Wednesday, June 21, 2006

Ethanol: Rent Seeking in Action

Yesterday I was going to write a thread on ethanol if I could not put together a net neutrality thread. In a nice stroke of serendipity I received this in my in box last night

Experts: Ethanol's water demands a concern

Hat tip: Wyn A

That article misses three critical points:

1.) The water mentioned is only the water used in the plant itself, not in actually growing the corn. Consumptive water use according to THIS Penn state report is around 9000 gallons of water per acre of corn per day (they said hot July day, your mileage may very). Let’s just say 4.5K gallons of water per day for the hell of it. In the Yahoo article, they said 50 acres of corn per plant. So, that is 50*4.5K*100 (the growing season of corn, which is actually longer then 100 days in IL). That is 22.5M gallons of water out of the system PER plant just to grow the crop. If we use their 300K per acre per season number, we get 30M gallons of water. Mind you, this area is already producing corn.

Now, they tossed out that 40M annual recharge rate. Doesn’t look so high all of a sudden does it? But, you say, we have over a hundred years to figure it out! And this leads me to my second point.

2.) I actually believe the Ethanol people when they say the probability of any ground water pollution caused directly by them is low. I also believe them when they say they will pump out water cleaner then when they got it. That’s great. I am not a hydrologist, but one of the more interesting is the physical properties of water. The hydrological pressure underground actually helps to keep the baddies out while keeping the goodies in. This is mostly a concern for places near the shore like in Israel, but salt water intrusion or what we are talking about here simply increased salinity could eventually be a problem. Further more, all those pesticides used in growing the corn will have a higher concentration in the ground then they did previously.

3.) Lastly, I am curious who is paying for that plant. Generally, with ethanol, government subsidies are not very far behind.

My point? The community is right to raise an eyebrow, but the situation may be worse they what they are accounting for.

So that’s that.

In other ethanol news, over at Crooks and Liars, you can see Jack Cafferty going off on big oil, John Hofmeister who runs Royal Dutch / Shell to be specific. In short, The Hofmeister says “energy independence has gone too far”. Well, if the CEO of an oil firm says it then it must be so, I mean, they are the experts after all, right?

In my quest to find out a little more about The Hofmeister, go to THIS article and watch the feeding frenzy of politicians jockeying for position in the subsidy race.
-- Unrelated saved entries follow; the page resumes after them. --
crystal  space group  system  method  remark  result
CoNiCu3  -  (11-20) film, about 7 Å thick, with Pt for the outermost Co  GGA-PBEsol  -  avg. NN distance rNN 2.412 Å; distance between the outermost atomic planes 6.235 Å; substituent–host nearest-neighbor distance in the film 2.507 Å
Sc3BiS6  P21/m  -  GGA-PBEsol  -  heat of formation -1.57 eV per atom
ScRhPtZn  F-43m  -  PET-MAD-S 1.6 (machine-learned potential)  -  heat of formation -0.95 eV per atom
C15 TaCo2  Fd-3m  Ru substituting for Ta, 1 in 8  r²SCAN  -  substitution energy -0.13 eV
Pb₄SnSe₃TeS  Pm, no. 6  -  PET-OMAD-S (machine-learned potential)  -  bulk modulus B0 37 GPa
CaMgAgInSe₄  I4̄, no. 82  -  PET-MAD-S 1.6 (machine-learned potential)  -  polycrystalline shear wave velocity 1.497 km/s; Debye temperature from elastic constants 163.7 K
Al₆P₄AsSb  Pm, no. 6  neutral phosphorus vacancy (VP) (site 2 of 4), 48 atoms/cell  SCAN+rVV10  -  total spin moment ms of the cell 1 μB; highest spin magnetic moment among all atomic sites 0.071 μB
Sr₂CdAs₂  Cmc2₁, no. 36  tin on the arsenic site (SnAs) (6-fold site), on 1 of 12 sublattice sites  mTASK  -  total spin moment ms of the cell 1 μB; highest spin magnetic moment among all atomic sites 0.355 μB
AgC₄N₃  Ima2, no. 46  bromine on the silver site (BrAg), on 1 of 4 sublattice sites  r2SCAN+rVV10  -  cell parameter a 7.729 Å; unit-cell parameter c 6.546 Å; average bond length at the dopant site (3 nearest neighbors) 2.342 Å; lattice volume change on a per-atom basis 2.257 %
HfSi₂  -  (0001) slab, thickness: approx. 11 Å  vdW-DF-cx  -  average DOS within approximately ±0.2 eV of the Fermi level 0.392 states/eV per atom
Ca₃Cu₄Si₂  C2/m, no. 12  (010) face, 4.0-Å-thick slab  r²SCAN  -  avg. NN distance rNN 2.473 Å; vertical distance between the film's topmost and bottommost nuclei 2.589 Å; minimum distance between any two atoms 2.326 Å
MoCrPt₁₄  P4/mmm, no. 123  neutral chromium-on-platinum antisite defect (CrPt) (site 3 of 5), relative to the pure elements, supercell of 32 atoms  BEEF-vdW  doubtful: it includes the strain energy of another functional's geometry  ΔEf -0.61 eV
W₃MoS₄Te₄  Cm, no. 8  2D sheet, number of layers: 1  rVV10  -  calculated minimum direct band gap 1.250 eV
Ca₂AgGa₃Al₄  P4̄m2, no. 115  neutral interstitial calcium (Caᵢ), relative to the pure elements, supercell of 30 atoms  vdW-DF3-opt1  doubtful: it includes the strain energy of another functional's geometry  ΔEf 2.37 eV
NpS₂  P4/nmm, no. 129  (001) face, 22.4-Å-thick slab  PBEsol+SOC  -  average DOS within approximately ±0.2 eV of the Fermi level 1.765 states/eV per atom; highest spin magnetic moment among all atomic sites 3.161 μB; magnitude of the largest atomic orbital magnetic moment 2.673 μB
CoNiZnGe  F4̄3m, no. 216  neutral zinc vacancy (VZn), 32 atoms/cell  GGA-PBEsol  -  average DOS within approximately ±0.4 eV of the Fermi level 0.633 states/eV per atom; spin polarization around the Fermi energy -10.64 %; highest spin magnetic moment among all atomic sites 0.635 μB
Sc2TeSe  P-6m2  neutral Te vacancy, 36-atom cell, from the pure elements  MS0  doubtful: it includes the strain energy of another functional's geometry  ΔEf 3.56 eV
post-perovskite CaIrO₃  -  selenium on the oxygen site (SeO) (4-fold site), on 1 of 18 sublattice sites  rVV10  doubtful: it includes the strain energy of another functional's geometry  substitution energy 4.79 eV
ZrTiO₄  P4̄2₁m, no. 113  (100) face, 9.4-Å-thick slab  HSE12  -  valence band maximum below the vacuum level 8.90 eV
V3Al  Pm-3n  Sn substituting for Al, 1 in 8  rMS-RPBEl  doubtful: it includes the strain energy of another functional's geometry  substitution energy -0.09 eV
ZrTi₃W₂Si₄  Amm2, no. 38  -  r²SCAN  -  average distance between Zr and its 6 nearest neighbours 2.692 Å
Ga5Al2P5As2  Cm  neutral P vacancy (site 4 of 5), 28-atom cell, from the pure elements  LDA  doubtful: it includes the strain energy of another functional's geometry  ΔEf 3.74 eV
thortveitite-type Y₂Si₂O₇  -  strontium on the yttrium site (SrY), on 1 of 6 sublattice sites  r²SCAN  -  total spin moment ms of the cell 1 μB; highest spin magnetic moment among all atomic sites 0.232 μB
La₂Ag₃Cu₂  C2/m, no. 12  -  r²SCAN  -  average DOS within approximately ±0.4 eV of the Fermi level 0.593 states/eV per atom
LaH₂Cl  -  neutral chlorine vacancy (VCl) in a sheet, 72 atoms/cell  GGA-PBEsol  doubtful  electron affinity 3.82 eV
RbKAg₂Te₂  P3̄m1, no. 164  -  HSE  -  electron effective mass 0.13 m₀
Y₂CS  P6₃/mmc, no. 194  nitrogen on the carbon site (NC), on 1 of 8 sublattice sites  GGA-PBEsol  -  substitution energy -3.00 eV
Pd2S3  Pmmn  sheet, 1 layer  r²SCAN  doubtful: it includes the strain energy of another functional's geometry  heat of formation -0.34 eV per atom
La₂RuPt₃As₄  P4̄m2, no. 115  neutral lanthanum vacancy (VLa), 30 atoms/cell  rev-vdW-DF2  -  average DOS within approximately ±0.4 eV of the Fermi level 0.581 states/eV per atom
MnAl₆Si₂  P6̄2m, no. 189  (101̄0) face, 5.9-Å-thick slab  r²SCAN  -  electron work function 4.14 eV
Ca2MnI6  -  neutral Mn-on-Ca antisite in a sheet, 36-atom cell  r2SCAN+rVV10  -  electron affinity 3.57 eV
U2CrN3  Immm  -  r²SCAN  doubtful  average DOS within approximately ±0.4 eV of the Fermi level 0.774 states/eV per atom; spin polarization around the Fermi energy 44.87 %; highest spin magnetic moment among all atomic sites 1.750 μB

With PBEsol, we obtain for CoAg (Pm-3m) a density of states within about 0.2 eV of the Fermi level of 1.111 states/eV per atom, a mean Fermi velocity of 3.027 10⁵ m/s, a spin polarisation near the Fermi level of -73.88 %, an elastic constant C11 of 146.7 GPa, an elastic constant C12 of 162.9 GPa and an elastic constant C44 of 123.4 GPa.
Calculations on HfTaNb2N4 (P2/m) with PBE yield a density of states within about 0.2 eV of the Fermi level of 0.381 states/eV per atom.
With PBE+D3(BJ), we obtain for purple gold (AuAl2) (ε_[001] = +1.6%, uniaxial) a density of states within about 0.2 eV of the Fermi level of 0.302 states/eV per atom, a mean Fermi velocity of 10.85 10⁵ m/s, an energy relative to the unstrained cell of 0.872 meV/atom and a uniaxial stress, positive in tension of 1.036 GPa.
With AM05, we obtain for NbTiSi4 (Amm2) (in the unit cell of HfTiSi4) a density of states within about 0.2 eV of the Fermi level of 0.459 states/eV per atom.
Calculations on InAu3O2 (R-3m) with PBE+U (remark: doubtful) yield a density of states within about 0.2 eV of the Fermi level of 0.043 states/eV per atom.
Calculations on GaAlNAs (P3m1) (+2.4% strain along the [11-20] axis, no transverse cell relaxation) with RPBE yield a density of states within about 0.2 eV of the Fermi level of 0.093 states/eV per atom.
With PBEsol, we obtain for FeCoPtNi (Pmmm) (-1.5% strain along the [010] axis, no transverse cell relaxation) (remark: doubtful: the k-mesh, or the interpolation on it, may be too coarse) a density of states within about 0.2 eV of the Fermi level of 0.726 states/eV per atom, a mean Fermi velocity of 3.670 10⁵ m/s and a spin polarisation near the Fermi level of -35.35 %.
With SCAN, we obtain for Fe6PtNi (P4/mmm) a density of states within about 0.2 eV of the Fermi level of 0.621 states/eV per atom, a spin polarisation near the Fermi level of -62.34 % and a largest spin moment on one atom of 2.956 μB.
With PBEsol, we obtain for CdHg2Se2Te (Imm2) (in the unit cell of CdPb2Se2Te) a density of states within about 0.2 eV of the Fermi level of 0.549 states/eV per atom.
With PBEsol, we obtain for hcp Ru (P63/mmc) (at 4 GPa) a density of states within about 0.2 eV of the Fermi level of 0.778 states/eV per atom, a mean Fermi velocity of 6.686 10⁵ m/s and a melting point of 2827 K. In the lab, Ru (hexagonal, P63/mmc) at ambient pressure shows a melting point of 2334 °C.
With LDA, we obtain for L12 Ag3In (remark: doubtful) a density of states within about 0.2 eV of the Fermi level of 0.285 states/eV per atom.
Calculations on HgBiO2 (R-3m) with PBE+D3 yield a density of states within about 0.2 eV of the Fermi level of 0.557 states/eV per atom and a mean Fermi velocity of 3.334 10⁵ m/s.
Calculations on PtPd2NiSi4 (Pm) with PBEsol yield a density of states within about 0.2 eV of the Fermi level of 0.268 states/eV per atom.
Calculations on Sr2BiNbO6 (P4/mmm) with PBEsol yield a density of states within about 0.2 eV of the Fermi level of 0.123 states/eV per atom.
With PBEsol, we obtain for AlB2 (P6/mmm) (+0.75% biaxial strain in the (10-10) plane) a density of states within about 0.2 eV of the Fermi level of 0.126 states/eV per atom, an energy relative to the unstrained cell of 1.361 meV/atom and a mean in-plane stress, positive in tension of 3.442 GPa.
Calculations on Cu2NiSnSe4 (I-4) (+1.5% biaxial strain in the (110) plane) with PBE yield a density of states within about 0.2 eV of the Fermi level of 0.720 states/eV per atom.
With PBEsol, we obtain for rutile-type TaO2 a density of states within about 0.2 eV of the Fermi level of 0.397 states/eV per atom.
With r²SCAN, we obtain for LiSc2Ga2 (P4/mbm) ((100) biaxial strain, ε = +2.4%) (remark: doubtful: the k-mesh, or the interpolation on it, may be too coarse) a density of states within about 0.2 eV of the Fermi level of 0.715 states/eV per atom.
Calculations on B2 AgZn (ε_[111] = +1%, uniaxial) with r2SCAN+D3(BJ) yield a density of states within about 0.2 eV of the Fermi level of 0.240 states/eV per atom and a mean Fermi velocity of 14.58 10⁵ m/s.
With PBEsol, we obtain for PrFe2Ge2 (I4/mmm) (remark: doubtful) a density of states within about 0.2 eV of the Fermi level of 1.412 states/eV per atom, a spin polarisation near the Fermi level of 60.90 % and a largest spin moment on one atom of 1.881 μB.
With LDA+SOC, we obtain for InGaNAs (P3m1) (ε_[0001] = +2.4%, uniaxial) a density of states within about 0.2 eV of the Fermi level of 0.113 states/eV per atom.
With SCAN, we obtain for CsCl-type RhMn a density of states within about 0.2 eV of the Fermi level of 0.791 states/eV per atom, a spin polarisation near the Fermi level of 69.17 % and a largest spin moment on one atom of 3.634 μB. As measured, RhMn (tetragonal CuAu (L1_0) type, P4/mmm) has an ordered moment of 2.3 μB (for Mn, 77 K, neutron diffraction).
Calculations on Sr2NbSnO6 (P4/mmm) (4 GPa) with rev-vdW-DF2 yield a density of states within about 0.2 eV of the Fermi level of 0.372 states/eV per atom.
Calculations on WIrO4 (Cmmm) with revTPSS yield a density of states within about 0.2 eV of the Fermi level of 0.258 states/eV per atom.
With LDA, we obtain for Hf2SeTe3 (P3m1) a density of states within about 0.2 eV of the Fermi level of 0.316 states/eV per atom.
With PBE, we obtain for Ta3SiGe4 (P-43m) a density of states within about 0.2 eV of the Fermi level of 0.699 states/eV per atom.
Calculations on Zr3NbC4 (R-3m) ((0001) biaxial strain, ε = -1%) with PBEsol yield a density of states within about 0.2 eV of the Fermi level of 0.267 states/eV per atom, an energy relative to the unstrained cell of 4.314 meV/atom and a mean in-plane stress, positive in tension of -5.514 GPa.
Calculations on AuAgPb3 (C2) (ε_[001] = -1.5%, uniaxial) with LDA yield a density of states within about 0.2 eV of the Fermi level of 0.433 states/eV per atom.
With WC, we obtain for TiBiMn2O6 (R3) a density of states within about 0.2 eV of the Fermi level of 0.414 states/eV per atom, a spin polarisation near the Fermi level of -99.99 % and a largest spin moment on one atom of 3.793 μB.
Calculations on Ti2NbC2N (I4mm) (in the unit cell of Ti2VC2N) with PBEsol yield a density of states within about 0.2 eV of the Fermi level of 0.316 states/eV per atom.
Calculations on SrNbO3 (Imma) with PBE yield a density of states within about 0.2 eV of the Fermi level of 0.242 states/eV per atom.
With PBE+SOC, we obtain for CdBi2 (P6/mmm) a density of states within about 0.2 eV of the Fermi level of 0.639 states/eV per atom and a mean Fermi velocity of 7.356 10⁵ m/s.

"It would be absurd in 10 years if we're doing 60 billion gallons of ethanol, and the only crop in America that's not participating is sugar," said Sen. Norm Coleman, a Minnesota Republican and one of Congress' leading champions of sugar-based ethanol. Coleman is backing legislation that would encourage the use of renewable fuels.

Jack Roney, an economist with the American Sugar Alliance, agreed that the government would need to step in to stimulate a sugar-to-ethanol industry.

"It would take a combination of consumption mandates to ensure that the demand would be there, and conceivably some production incentives to use sugar ethanol," he said.

Now, moving right along, I was wondering what the good senator from MN had to say about this legislation and I found some interesting things along the way.




“In the past week, the ethanol lobby has stepped up pressure for even faster phase-in, angering some House members.”

I could go on and on. The point here is, none of this will mean a better price the consumer, lower taxes, more consumer choice, and in the end will probably end up not being very good for the environment.

One of things I haven’t mentioned along the way is rents. Forgetting the subsidy rents for a moment, all that water extracted is a rent. All that waste water injected is a rent. Less we forget the carbon emissions from ethanol. Ethanol only reduces emissions by 20%, it is another filtered cigarette. Read my proposal on the SKY TRUST for my position on emissions reductions.

I am not saying ethanol is bad. I am saying they should have to pay the market rent like anyone else and not doing so will cause more harm then good. If all rents were taxed, people would naturally gravitate towards fuel alternatives like ethanol anyway and with better results.